Prove that the roots of \((b^2 - 2ac)x^2 + 4(a + c)x = 8\) are real if \(a\), \(b\), \(c\) are real.

The roots of a quadratic equation are real if the discriminant is greater than or equal to zero.

We will assume throughout this question that \(b^2-2ac\), the coefficient of \(x^2\), is non-zero. If it were zero, we would not have a quadratic equation any longer!

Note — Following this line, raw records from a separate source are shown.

DFT results

Y2In3 (Fdd2) | r²SCAN | mean Bader basin volume (Y): 18.6 Å³ | mean Bader basin volume (In): 31.2 Å³
monoclinic FrPtSb (P21/c, No. 14) | r2SCAN+rVV10 | mean Bader basin volume (Fr): 41.4 Å³ | mean Bader basin volume (Pt): 29.9 Å³ | mean Bader basin volume (Sb): 33.4 Å³
triclinic C20H32MnN6O12 (P-1, No. 2) | r2SCAN+rVV10 | mean Bader basin volume (N): 12.8 Å³ | mean Bader basin volume (H): 5.3 Å³ | mean Bader basin volume (Mn): 10.6 Å³ | mean Bader basin volume (C): 7.6 Å³ | mean Bader basin volume (O): 17.0 Å³
orthorhombic Ba2CuAg (Amm2, No. 38) | r²SCAN | mean Bader basin volume (Ba): 34.5 Å³ | mean Bader basin volume (Cu): 32.8 Å³ | mean Bader basin volume (Ag): 36.9 Å³
monoclinic C3H7ClN6 (C2/m, No. 12) | r2SCAN+rVV10 | mean Bader basin volume (C): 4.3 Å³ | mean Bader basin volume (H): 2.9 Å³ | mean Bader basin volume (N): 14.8 Å³ | mean Bader basin volume (Cl): 35.4 Å³
C24H28N4O14 (P1) | r2SCAN+rVV10 | mean Bader basin volume (C): 7.8 Å³ | mean Bader basin volume (H): 4.2 Å³ | mean Bader basin volume (O): 16.1 Å³ | mean Bader basin volume (N): 14.7 Å³
Li2SrGeO4 (P3121) | r²SCAN | mean Bader basin volume (Li): 3.0 Å³ | mean Bader basin volume (Sr): 16.7 Å³ | mean Bader basin volume (Ge): 8.1 Å³ | mean Bader basin volume (O): 16.2 Å³
rhombohedral Sr3AtO6 (R-3, No. 148) | r²SCAN | mean Bader basin volume (Sr): 18.0 Å³ | mean Bader basin volume (At): 13.4 Å³ | mean Bader basin volume (O): 17.9 Å³
tetragonal Y2Ni3GaGe4 (P-4m2, No. 115) | r²SCAN | mean Bader basin volume (Y): 15.2 Å³ | mean Bader basin volume (Ni): 14.8 Å³ | mean Bader basin volume (Ga): 15.5 Å³ | mean Bader basin volume (Ge): 18.3 Å³
Tl4HgPu3O12 (C2/m) | r2SCAN+U | mean Bader basin volume (Tl): 25.9 Å³ | mean Bader basin volume (Hg): 18.9 Å³ | mean Bader basin volume (Pu): 13.9 Å³ | mean Bader basin volume (O): 13.7 Å³
monoclinic K2PbIn2O6 (C2/m, No. 12) | r²SCAN | mean Bader basin volume (K): 19.3 Å³ | mean Bader basin volume (Pb): 14.3 Å³ | mean Bader basin volume (In): 12.2 Å³ | mean Bader basin volume (O): 15.7 Å³
monoclinic C13H10ClNO (P21, No. 4) | r2SCAN+rVV10 | mean Bader basin volume (C): 10.9 Å³ | mean Bader basin volume (H): 6.3 Å³ | mean Bader basin volume (O): 16.9 Å³ | mean Bader basin volume (N): 14.1 Å³ | mean Bader basin volume (Cl): 31.6 Å³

Simulation summary

HSE06@PBE run on GeSi2N4 (space group Pm), -1.6% uniaxial strain along [001] finished: calculated direct gap E_g,dir = 5.433 eV
DFT-PBE run on AlInB2Sb4 (space group P-4m2), -2% biaxial strain in the (110) plane finished: lattice strain Δd/d_0 of the (110) planes = 1.900 %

First-principles data

SrCa2P in R-3m, no. 166 | r2SCAN+rVV10 | ρλ product along the least favorable axis: 78.5 ×10⁻¹⁶ Ω m² | current spin polarisation P: -13 %
Rb3As2Cl9 in P-3m1, no. 164 | r2SCAN+rVV10 | electron effective mass m*: 0.54 mₑ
DFT results

SG4 run on SrPd7 (Fm-3m) finished: enthalpy of formation = -0.11 eV atom⁻¹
formula & symmetry & case & experiment & theory & remark & result \\
\hline
K$_{3}$Sc$_{3}$Se$_{2}$STe$_{3}$ & Cm & +1.6% uniaxial strain along [100], other dimensions held & - & r2SCAN & - & energy relative to the unstrained cell 1.724 meV/atom; uniaxial stress, positive in tension 1.187 GPa \\
SiC & P3m1 & -1.5% uniaxial strain along [11-20] & unstrained SiC (wurtzite, P63mc): refractive index 2.648 (at 589.5 nm) & HSE06+BSE & - & refractive index at 589 nm with excitons 2.701 \\
Pd$_{2}$B & Pnnm & +2% uniaxial strain along [001], other dimensions held & - & HSEsol & without LO-TO splitting & highest zone-center phonon frequency 576 cm-1 \\
TiZr2N3 & P63/mmc & - & - & TM & - & calculated band gap 0.00 eV \\
ScSb$_{2}$Se$_{2}$S$_{2}$Br & C2/m & +1% uniaxial strain along [010] & - & r2SCAN+D3(BJ) & without LO-TO splitting & highest zone-center phonon frequency 293 cm-1 \\
CaSb$_{2}$S$_{3}$O & Cm & on the lattice of CaIn2S3O & - & r2SCAN+D3(BJ)-ATM & doubtful & mean electronic relative permittivity 8.652; long-wavelength refractive index (mean over directions) 2.941 \\
Mg$_{2}$SeTe & P3m1 & - & - & QSGW & - & calculated band gap 3.73 eV \\
Mg$_{4}$TeSe$_{3}$ & P$\bar{4}$3m & - & - & HSE06 & - & calculated band gap 3.02 eV \\
Ba2Cu3AgO4 & C2/m & +1% uniaxial strain along [010] & - & PBEsol & - & calculated band gap 1.41 eV \\
CuZnInSe$_{3}$ & Cm & - & - & PBEsol & - & formation energy -0.48 eV/atom \\
MgCdZnO$_{3}$ & P$\bar{3}$m1 & -3% uniaxial strain along [0001] & - & HSEsol & - & calculated smallest direct gap 2.727 eV \\
Cs$_{2}$SiP$_{2}$ & Ibam & - & - & LDA & doubtful: it includes the strain energy of another functional's geometry & formation energy -0.55 eV/atom \\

First-principles data

Q: What does r2SCAN+rVV10 give for NaSbSe₂ (C2/c, #15)?
A: The crystallographic density Dx is 4.76 g/cm³, the energy relative to the most stable decomposition products is -55 meV per atom and the cohesive energy per atom is 3.08 eV atom⁻¹.
Experiment gives NaSbSe2 (β, NaCl type, high-temperature modification, Fm-3m) a density of 4.73 g/cm³ (X-ray density).

Q: What does r2SCAN+rVV10 give for LiTl₃Br₆ (Fm3̄m, #225)?
A: The crystallographic density Dx is 6.00 g/cm³, the energy relative to the most stable decomposition products is 44 meV per atom and the cohesive energy per atom is 2.68 eV atom⁻¹.

Q: What does r2SCAN+U give for Ti4O5 (I4/m)?
A: The crystallographic density Dx is 4.74 g/cm³ and the energy relative to the most stable decomposition products is 10 meV per atom.

Q: What does r2SCAN+rVV10 give for AgCuV2Se4 (I-4)?
A: The crystallographic density Dx is 5.30 g/cm³, the energy relative to the most stable decomposition products is 188 meV per atom and the cohesive energy per atom is 4.03 eV atom⁻¹.

Task: estimate the r2SCAN+rVV10 result for TlPaS3 (Pm-3m).
Answer: crystallographic density Dx 6.22 g/cm³, energy relative to the most stable decomposition products 25 meV per atom and cohesive energy per atom 5.05 eV atom⁻¹

Q: What does DFT (PBE) give for SrPd₂Be₂ (Fddd, #70)?
A: The crystallographic density Dx is 5.90 g/cm³, the energy relative to the most stable decomposition products is 69 meV per atom, the cohesive energy per atom is 3.74 eV atom⁻¹ and the D(EF) is 0.28 per eV per atom.

Task: estimate the r2SCAN+U result for Ba₅Co₅O₁₄ (C2, #5).
Answer: crystallographic density Dx 6.06 g/cm³ and energy relative to the most stable decomposition products 1 meV per atom

Q: What does DFT (PBE) give for CrO(OH) (P2₁3, #198)?
A: The crystallographic density Dx is 4.64 g/cm³, the energy relative to the most stable decomposition products is 119 meV per atom and the cohesive energy per atom is 4.67 eV atom⁻¹.
Measurements on CrO(OH) (bracewellite, Pnma) find a density of 4.286 g/cm³ (X-ray density).

Q: What does DFT (r2SCAN) give for Ba2FeWO6 (Fm-3m)?
A: The crystallographic density Dx is 7.64 g/cm³, the energy relative to the most stable decomposition products is -2 meV per atom, the cohesive energy per atom is 6.04 eV atom⁻¹ and the D(EF) is 0.22 per eV per atom.

Task: estimate the DFT (r2SCAN) result for K₂ZnSi (Cmcm, #63).
Answer: crystallographic density Dx 2.33 g/cm³, energy relative to the most stable decomposition products 0 meV per atom and cohesive energy per atom 2.06 eV atom⁻¹

Task: estimate the r2SCAN+rVV10 result for SrEuS₂ (R3̄m, #166).
Answer: crystallographic density Dx 4.82 g/cm³, energy relative to the most stable decomposition products 15 meV per atom, cohesive energy per atom 5.10 eV atom⁻¹ and D(EF) 0.27 per eV per atom

Task: estimate the DFT (r2SCAN) result for Mn3Si (I4/mmm).
Answer: crystallographic density Dx 6.66 g/cm³, energy relative to the most stable decomposition products -31 meV per atom, cohesive energy per atom 3.87 eV atom⁻¹ and D(EF) 0.40 per eV per atom
As measured, Mn3Si (cubic, Fm-3m) has a density of 6.6 g/cm³ (theoretical density).

Task: estimate the r2SCAN+rVV10 result for SrCa₄Sb₄ (Cmce, #64).
Answer: crystallographic density Dx 4.31 g/cm³ and cohesive energy per atom 3.62 eV atom⁻¹

Task: estimate the DFT (r2SCAN) result for YbHF (P4/nmm, #129).
Answer: crystallographic density Dx 8.33 g/cm³, energy relative to the most stable decomposition products 69 meV per atom and cohesive energy per atom 4.04 eV atom⁻¹

Q: What does DFT (PBE) give for Cs2AgVTe4 (Fddd)?
A: The crystallographic density Dx is 4.68 g/cm³, the energy relative to the most stable decomposition products is -43 meV per atom and the cohesive energy per atom is 3.00 eV atom⁻¹.

Task: estimate the r2SCAN+rVV10 result for Cs2RbAlCl6 (C2/m) (no spin).
Answer: crystallographic density Dx 3.19 g/cm³ and cohesive energy per atom 3.60 eV atom⁻¹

The quadratic equation here is \[ (b^2 - 2ac)x^2 + 4(a + c)x - 8=0, \] and so its discriminant (denoted by \(\Delta\)) is \[\begin{align*} \Delta &= 16(a + c)^2 - 4(b^2 - 2ac)(-8) \\ &= 16(a + c)^2 + 32(b^2 - 2ac). \end{align*}\]

There is a common factor of \(16\), which it would be helpful to take out. By expanding and simplifying, we then see that

\[\begin{align*} \Delta &= 16\bigl((a+c)^2+2(b^2-2ac)\bigr) \\ &= 16(a^2 + 2ac + c^2 + 2b^2 - 4ac) \\ &= 16(a^2 - 2ac + c^2 + 2b^2) \\ &= 16\bigl((a - c)^2 + 2b^2\bigr), \end{align*}\]

which is nonnegative for all real \(a\), \(b\), and \(c\), as it is a sum of squares, and a square cannot be negative.

Find the conditions that the roots are equal.

The two roots are equal when the discriminant, \(\Delta\), is zero. This occurs precisely when both of the squares \((a-c)^2\) and \(b^2\) are zero, that is, when \(a = c\) and \(b = 0\).